Cartridge Music



Category: Musical composition
Dated: Stony Point, July 1960
Instrumentation: Amplified small sounds
Duration: Indeterminate
Premiere and performer(s): October 6, 1960 (8 pm) at Mary Bauermeister's Studio, Lintgasse 28 in Cologne, Germany. The work was performed simultaneously with Solo for Voice 2. Performers: John Cage, Cornelius Cardew, Hans G Helms, Nam June Paik, Benjamin Patterson, William Pearson, Kurt Schwertsik, David Tudor. Technical supervision: Leopold von Knobelsdorff
Dedicated to:
Choreography: Merce Cunningham: Paired (1964), Changing Steps (1973), Exercise Piece I (1978), Exercise Piece II (1978) and Exercise Piece III (1980)
Published: Edition Peters 6703 © 1960 by Henmar Press
Manuscript: Realization worksheet (holograph in ink - 3 p.); Realization (holograph in ink - 10+10 p.); Realization (holograph - photocopy - 5 p.); Score (holograph, signed, in ink - 3 p. + 20 lv. + 4 transparencies); Worksheets for a realization (holograph in ink and pencil - 10 p.); Sketches for a realization (holograph in pencil - 6+2 p.); All in New York Public Library.

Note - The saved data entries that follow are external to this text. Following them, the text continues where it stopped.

- CdYZn4 (P6/mmm, #191): MACE-MPA-0 (machine-learned potential) bulk modulus B0 65 GPa
- K3ClBr2 (P-3m1, #164), at 0.5 GPa: r2SCAN+D4 frequency of the lowest Γ-point optical mode (negative values denote imaginary frequencies) 63.78 cm-1, mean electronic dielectric constant ε∞ 2.429, zero-frequency electronic refractive index (directional average) 1.558, birefringence (ne − no) -0.002
- CdSnBi2 (I-42d, #122): PET-OMAD-S (machine-learned potential) E_form 0.1 eV/atom
- tetragonal Cu2S: WC calculated direct gap Eg,dir 0.936 eV; vs experiment: Cu2S (γ): smallest direct gap 1.83 eV (film, 300 K, transmission and reflection)
- Cd4SSeTe2 (R3m, #160): HSE06 E_form -0.7 eV/atom
- Zr3TiO8 (P-43m, #215): r²SCAN (remark: without LO-TO splitting) maximum zone-center phonon frequency (no LO-TO splitting) 743 cm-1
- Sr2AsBr (R-3m, #166): PBEsol atomic volume 32 Å3/atom
- Cu3AgCl4 (I-42m, #121), -1.6% biaxial strain in the (001) plane: GFN1-xTB (tight binding) strain energy per atom 1.155 meV atom⁻¹, mean in-plane stress σ∥ (positive = tensile) -0.510 GPa
- HfZrMo2 (P4/mmm, #123), on the lattice of HfTaMo2: WC DOS near EF (about ±0.2 eV) 1.508 states/eV per atom, average electron speed at the Fermi level 4.237 10⁵ m/s
- Ta2Mo3C2N3 (P3m1): PBEsol+DMFT largest long-lived d-shell local moment in the paramagnetic state 0.085 μ_B, max. instantaneous d moment 1.706 μ_B, m*/m_band 1.070
- YGaH6 (R-3m, #166), +2% biaxial strain in the (0001) plane: HSE06 atomic volume 9 Å3/atom
- AsTeS (C2/m, #12): PBEsol E_form 0.0 eV/atom
- Al2P (P-3m1, #164): r²SCAN (remark: without LO-TO splitting) maximum zone-center phonon frequency (no LO-TO splitting) 368 cm-1
- NiPtB2 (I-4m2, #119), at 4.5 GPa: HISS+SOC atomic volume 12 Å3/atom
- rock-salt ScSe (Fm-3m, #225), +2% biaxial strain in the (001) plane: PBEsol frequency of the lowest Γ-point optical mode (negative values denote imaginary frequencies) 214.7 cm-1
- Ge6S3Se2Te (C2/m): PET-MAD-S 1.6 (machine-learned potential) atomic volume 23 Å3/atom
- RuAlCl6 (R-3m, #166), +2% uniaxial strain along [0001], other dimensions held: r2SCAN+rVV10 (remark: not the ground state) highest Gamma-point phonon wavenumber of the calculated cell 395.4 cm-1, highest spin moment of any atom 0.765 μ_B, strain energy per atom 2.724 meV atom⁻¹, uniaxial stress (tension positive) 1.438 GPa
- CuHg2GaSe4 (I-42m, #121): N12 calculated VBM–CBM gap 0.0 eV
- SnSiSe4 (I-4, #82): PET-OMat-S (machine-learned potential) G_VRH 8.25 GPa, VRH-averaged elastic modulus E 20.09 GPa, elastic tensor component C11 23.40 GPa, elastic tensor component C12 -1.11 GPa, elastic tensor component C13 11.80 GPa, elastic tensor component C33 21.67 GPa
- RbBaHgSb (F-43m, #216): r²SCAN ρ_calc 5.982 g cm⁻³, average nearest-neighbor distance 3.663 Å, lattice parameter a 8.459 Å, avg. NN distance at the Rb site (8 neighbors) 3.663 Å
- SrCaCu2 (Fm-3m, #225): r2SCAN+SOC DOS near EF (about ±0.2 eV) 0.735 states/eV per atom, average electron speed at the Fermi level 5.744 10⁵ m/s
- TlGa4AlSb6 (P3m1, #156): vdW-DF2 atomic volume 35 Å3/atom
- MgRh5 (P-62m), -1% biaxial strain in the (0001) plane: r²SCAN DOS near EF (about ±0.2 eV) 1.147 states/eV per atom, strain energy per atom 3.744 meV atom⁻¹, mean in-plane stress σ∥ (positive = tensile) -4.216 GPa
- Fe5SiAs (P4/mmm): HSE06 DOS near EF (about ±0.2 eV) 0.315 states/eV per atom, spin polarization near the Fermi level -16.08 %, highest spin moment of any atom 2.759 μ_B
- VMn2 (I4/mmm, #139): r²SCAN calculated VBM–CBM gap 0.0 eV
- α-cristobalite GeO2, +1.5% uniaxial strain along [100]: r²SCAN lattice constant c 7.090 Å, ρ_calc 3.890 g cm⁻³, average nearest-neighbor distance 1.744 Å, min. O–1NN distance 1.743 Å, first-shell O bond distance (max.) 1.746 Å, ⟨ε⊥⟩ -0.175 %; vs experiment: unstrained GeO2 (tetragonal, P42/mnm): density 6.24 g/cm³; unstrained GeO2 (α-cristobalite type, P41212): a = 4.99, c = 7.06 Å
- Sr2CaO3 (P-3m1, #164), +0.5% biaxial strain in the (0001) plane: rigid-ion Morse (force field) frequency of the lowest Γ-point optical mode (negative values denote imaginary frequencies) 109.8 cm-1
- AgGa3 (P4/mmm, #123): SG4 (remark: without LO-TO splitting) maximum zone-center phonon frequency (no LO-TO splitting) 168 cm-1
- LaIrGe2Sn (I4mm, #107): r2SCAN-L atomic volume 22 Å3/atom
- AuInTe2 (P1), -0.8% biaxial strain in the (001) plane: r²SCAN (remark: without LO-TO splitting) maximum zone-center phonon frequency (no LO-TO splitting) 192 cm-1
- MgCuP (P4/nmm, #129): PBEsol frequency of the lowest Γ-point optical mode (negative values denote imaginary frequencies) 123.0 cm-1
- Li2MgCdSb2 (P-4m2, #115): HSE06 calculated VBM–CBM gap 1.6 eV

The word 'Cartridge' refers to the cartridge of old phonographic pick-ups, where one can put needle into the apertures. In 'Cartridge Music' one inserts all kinds of small objects into the cartridges, such as pipe-cleaners, matches, feathers, wires etc. Furniture is used as well, with contact microphones connected to them. All sounds are to be amplified and controlled by the performer(s).
The number of performers should be at least that of the cartridges and not greater than twice the number of cartridges.
Each performer makes his part from the materials provided: 20 numbered sheets with irregular shapes (the number of shapes corresponding to the number of the sheet) and 4 transparencies, one with points, one with circles, another with a circle marked like a stopwatch and the last with a dotted curving line, with a circle at one end. These transparencies should be superimposed on one of the 20 sheets, in order to create a constellation from where one can create one's part.
It is also possible to create other pieces from the materials like a Duet for Cymbal or a Piano Duet or Trio or....
Cage used Cartridge Music as a means to compose several lectures such as Where Are We Going? and What Are We Doing? (1960), Rhythm, etc. (1962), Jasper Johns: Stories and Ideas (1963) and On Robert Rauschenberg, Artist, and His Work (1961?).

Sources: Published score; New York Public Library online catalog; David Revill: The Roaring Silence; David Vaughan: Merce Cunningham Fifty Years; Paul van Emmerik: Thema's en Variaties; Gisela Gronemeyer: Anything I Say Will Be Misunderstood in 'Neue Zeitschrift für Musik 9 (September 1992)'; Volker Sträbel quoting: Intermedial, Kontrovers, Experimentell. Das Atelier Mary Bauermeister in Köln 1960-62, edited by Historisches Archiv der Stadt Köln, Emons Verlag, Cologne 1993, pp. 48-52.